What if everything happens exactly the way it’s supposed to? Whatever is happening is what is happening so how can anyone make an argument that it’s not supposed to be happening?
Doesn’t it make as much sense to believe that everything is happening the way it’s supposed to as it does to believe that things are not happening the way they’re supposed to? It might make more sense to believe that things are happening the way they’re supposed to since these things that are happening are real. The idea of things happening a different way is just an idea.
What would it do to your mindset and worldview if you believed that everything was happening exactly as it was supposed to be happening? It would not take any more control away from you. You would still have to make choices and the biggest of those choices is how you choose to handle whatever it is that has just happened.
Some events that happen are harder for us to believe they’re supposed to happen than others. My friend Mark is dead. If things unfolded the way I think they’re supposed to, I would be preparing to see him in eight days. But that is not how things are happening so how can I argue that they are supposed to be a different way. There is what is happening and there is what is not happening. What is happening is real. What is not happening is not real. It is so simple.

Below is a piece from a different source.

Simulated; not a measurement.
{"formula": "Y3MnInS7", "space_group": "P6_3", "property": "magnetic ground state among collinear orders", "method": {"name": "r²SCAN", "program": "dft", "known_error": "On insulators without a U in our tests, it told rightly whether a magnet has a net moment or is an antiferromagnet in 124 of 135, missed measured ordered moments by 0.4 μB on average, and gave an order to 9 of 22 that really have none. Its competing phases and elements may have used any of our builds. Put on one zero, their energies agreed within 0.13 meV per atom in nine of ten, but about one magnetic run in fifty ended in another state."}, "notes": ["The moments are spins alone, and a site's is that within a sphere whose radius is about 0.4 of its atom's shortest bond."], "caution": "Some of these results are doubtful; see the notes after them.", "values": {"magnetic_order": "antiferromagnetic", "kind_of_order_is_decided_in_this_method": true, "net_moment_μB_per_formula_unit": 0.0, "site_moments_μB": {"Mn": [4.21, -4.21]}, "list_of_orders": [{"order": "the ground state's order (spins opposed in all of the Mn–Mn pairs at 3.17 Å and none at 9.75 Å)", "energy_meV_per_magnetic_atom": -74}, {"order": "spins opposed in all of the Mn–Mn pairs at 3.17 Å and 2/3 at 9.75 Å", "energy_meV_per_magnetic_atom": -74}, {"order": "spins opposed in half of the Mn–Mn pairs at 3.17 Å and none at 9.75 Å", "energy_meV_per_magnetic_atom": -40}, {"order": "spins opposed in half of the Mn–Mn pairs at 3.17 Å and 2/3 at 9.75 Å", "energy_meV_per_magnetic_atom": -39}, {"order": "parallel spins", "energy_meV_per_magnetic_atom": 0}]}, "structure": {"cell": {"a": 9.745, "c": 6.328}, "sites": [["Y", "6c", 0.1522, 0.3783, 0], ["Mn", "2a", 0, 0, 0.3263], ["In", "2b", "1/3", "2/3", 0.4346], ["S", "2b", "1/3", "2/3", 0.8136], ["S", "6c", 0.0796, 0.5683, 0.25], ["S", "6c", 0.1078, 0.2408, 0.5964]], "relaxed_in": "r²SCAN", "starting_structure": "a guess, made by putting other elements into a known structure and scaling its cell"}, "ground_state": {"method": "r²SCAN", "program": "dft", "energy_above_hull_meV_per_atom": 49}, "notes_on_the_results": {"notes": ["By their coarse meshes of k-points, the list's energies can be several meV off.", "Spins are opposed in all of the Mn–Mn pairs at 3.16 Å. The spins form alternating (001) layers, 3.2 Å apart.", "This is the lowest state found from six collinear starts. The list's distances and energies, per Mn, are from rougher runs with fewer k-points, on the structure relaxed from parallel spins. With the two compared states relaxed and with the full k-points, this state lies 76 meV per Mn below parallel spins. The list leaves out further states, from −0.4 up.", "Without a U, the gap in r²SCAN of a compound with moments on an open d shell can be several times too narrow."]}}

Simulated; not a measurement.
{"formula": "C16H18S2", "space_group": "P-1", "property": "band gap", "method": {"name": "HSE06, without phonons or spin–orbit coupling, but for the values that name the coupling", "program": "dft", "known_error": "In our tests on crystals of molecules or rare-gas atoms, HSE06's gap was 2 to 4.6 eV narrower than our G₀W₀'s and 3.8 narrower than one measured band gap, though 0.3 above one edge of absorption."}, "notes": ["Coordinates of k are in the reciprocal axes of the conventional cell."], "structure": {"cell": {"a": 5.48, "b": 7.585, "c": 16.123, "alpha": 95.15, "beta": 95.01, "gamma": 90.41}, "sites": [["C", "2i", 0.0219, 0.1834, 0.0788], ["C", "2i", 0.0549, 0.1258, 0.2482], ["C", "2i", 0.1317, 0.4994, 0.5196], ["C", "2i", 0.1446, 0.7844, 0.7873], ["C", "2i", 0.1452, 0.4337, 0.6064], ["C", "2i", 0.1601, 0.7554, 0.8713], ["C", "2i", 0.2205, 0.0947, 0.1141], ["C", "2i", 0.2388, 0.0653, 0.1984], ["C", "2i", 0.2561, 0.294, 0.7782], ["C", "2i", 0.261, 0.2524, 0.8606], ["C", "2i", 0.3495, 0.5985, 0.1074], ["C", "2i", 0.3628, 0.0439, 0.389], ["C", "2i", 0.3521, 0.5559, 0.1894], ["C", "2i", 0.371, 0.019, 0.4818], ["C", "2i", 0.4498, 0.3905, 0.7529], ["C", "2i", 0.4568, 0.3063, 0.9182], ["H", "2i", 0.009, 0.2049, 0.013], ["H", "2i", 0.0352, 0.5164, 0.6475], ["H", "2i", 0.0787, 0.2967, 0.6033], ["H", "2i", 0.1022, 0.2495, 0.7345], ["H", "2i", 0.1097, 0.1762, 0.8789], ["H", "2i", 0.2105, 0.6333, 0.524], ["H", "2i", 0.2419, 0.4159, 0.4788], ["H", "2i", 0.1961, 0.5539, 0.0631], ["H", "2i", 0.2027, 0.4786, 0.2082], ["H", "2i", 0.2871, 0.7361, 0.7488], ["H", "2i", 0.2476, 0.9097, 0.4912], ["H", "2i", 0.3139, 0.6821, 0.8968], ["H", "2i", 0.3635, 0.0454, 0.0762], ["H", "2i", 0.3035, 0.1372, 0.5161], ["H", "2i", 0.3942, -0.0062, 0.2239], ["H", "2i", 0.4223, 0.9233, 0.3547], ["H", "2i", 0.4578, 0.2749, 0.9825], ["H", "2i", 0.479, 0.1553, 0.3773], ["S", "2i", 0.0486, 0.0908, 0.3543], ["S", "2i", 0.4625, 0.4489, 0.6499]], "relaxed_in": "r²SCAN+rVV10", "starting_structure": "a measured one from the Crystallography Open Database"}, "values": {"band_gap_eV": 4.17, "gap_type": "direct", "valence_top_at": "zone-boundary point k = (0, 0, 0.5)", "conduction_bottom_at": "zone-boundary point k = (0, 0, 0.5)", "least_direct_gap_eV": 4.17, "band_gap_with_spin_orbit_eV": 4.17}, "ground_state": {"method": "r²SCAN+rVV10", "program": "dft", "energy_above_hull_meV_per_atom": 117, "band_gap_eV": 3.37, "magnetic_order": "none"}, "notes_on_the_results": {"notes": ["The valence bands are as high at Γ, to within 0.01 eV.", "Spin–orbit coupling doesn't change the gap in r²SCAN on this structure, and so is taken not to change HSE06's.", "The remaining notes are on the crystal's structure and ground state.", "Its volume ends 8% smaller than in the measured structure from which it began. The calculation leaves out thermal and zero-point expansion."]}, "run_times": {"this_property": ["HSE06 single point with band energies (72 atoms, 8 k-points, bands at 5 k-points): 21 s on 32 vCPUs (AMD EPYC).", "r²SCAN single point, 2 runs (72 atoms): 10 s (60 k-points) and 13 s (18 k-points) on 16 vCPUs.", "r²SCAN single point with band energies, 2 runs (72 atoms, 18 k-points): 7 s (bands at 15 k-points) and 21 s (bands at 60 k-points) on 16 vCPUs (AMD EPYC).", "r²SCAN+SOC single point with band energies (72 atoms, 18 k-points, with a search for the band edges over many further k-points): 24 s on 16 vCPUs (AMD EPYC).", "Together these used 31 vCPU-minutes.", "Of these, the runs added for a study of the band edges with spin–orbit coupling (methods run: r²SCAN, r²SCAN+SOC) used 20 vCPU-minutes.", "A calculation may also rest on runs that weren't added for it."]}}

I am not capable of understanding that Mark dying happened the way it was supposed to happen. But I also can come up with no explanation or reason why it shouldn’t have happened that way other than that I did not want it to happen that way. I can offer no alternative scenario that is any truer because any other scenario is not the scenario that happened.
I don’t want Mark to be dead so I act like he shouldn’t be. I didn’t want my daughter to yell this morning so I act like she shouldn’t have. I want the driver in front of me to use their turn signal so I get mad when they do not.
What is this I? Just another filter through which to experience the world. Without filters the world would be experienced for what it is. Without putting everything through the I filter, there would be a lot less drama.
Acknowledging that the way things are happening is the way they are supposed to be happening is seeing things without the veil of our own wants and desires. Just because I want something to happen does not mean it’s going to happen. You and I may want opposite outcomes. What we want is irrelevant. The only thing that really matters is what actually happens.
If my daughter yells, I get wrapped up in not wanting her to yell. I might be disappointed or angry or frustrated. I might wonder why. I might just think to myself that I don’t want to deal with it. I might think that I’m not doing a good job teaching her or helping her because this is still happening. I might think that she isn’t doing a good job listening or trying to control herself because this is still happening. On and on it goes. Alternatively, if I assumed that however unpleasant that moment might feel, it was happening exactly as it was supposed to happen, then I would probably react differently. Instead of analyzing the why or how or getting mad or taking it personally, I might be able to just see it for what it is and handle it. She is yelling. She still needs to learn how to handle her emotions. She still needs to grow. This is an opportunity for that growth. What can I do to help her and get us through this moment?
It is what it is and that’s all that it is. Everything else is just noise. We see it for what it is or we see it as different than what we want it to be. We set ourselves up for suffering when we act like things are not supposed to be this way. There is no fair and unfair. There is what is happening. We can see what is happening or we can focus on what is not happening. Usually we are focused on what is not happening and how much we want that to be what is happening.
“Supposed to be” is a stupid idea anyway. Why do we think things are supposed to be a certain way or that things are not supposed to be a certain way? Things just are. We get wrapped up in the idea that things aren’t supposed to be how they are because we don’t like how they are. What if we get rid of “supposed to be” and “not supposed to be” and just accept the things that are happening as they happen? We will still have an emotional response and we will still need to deal with those emotions but we won’t be sidetracked by that sense of injustice that things aren’t turning out the way they’re supposed to. We make a lot of noise with all our judgements and interpretations. It’s hard to think clearly in the midst of so much noise.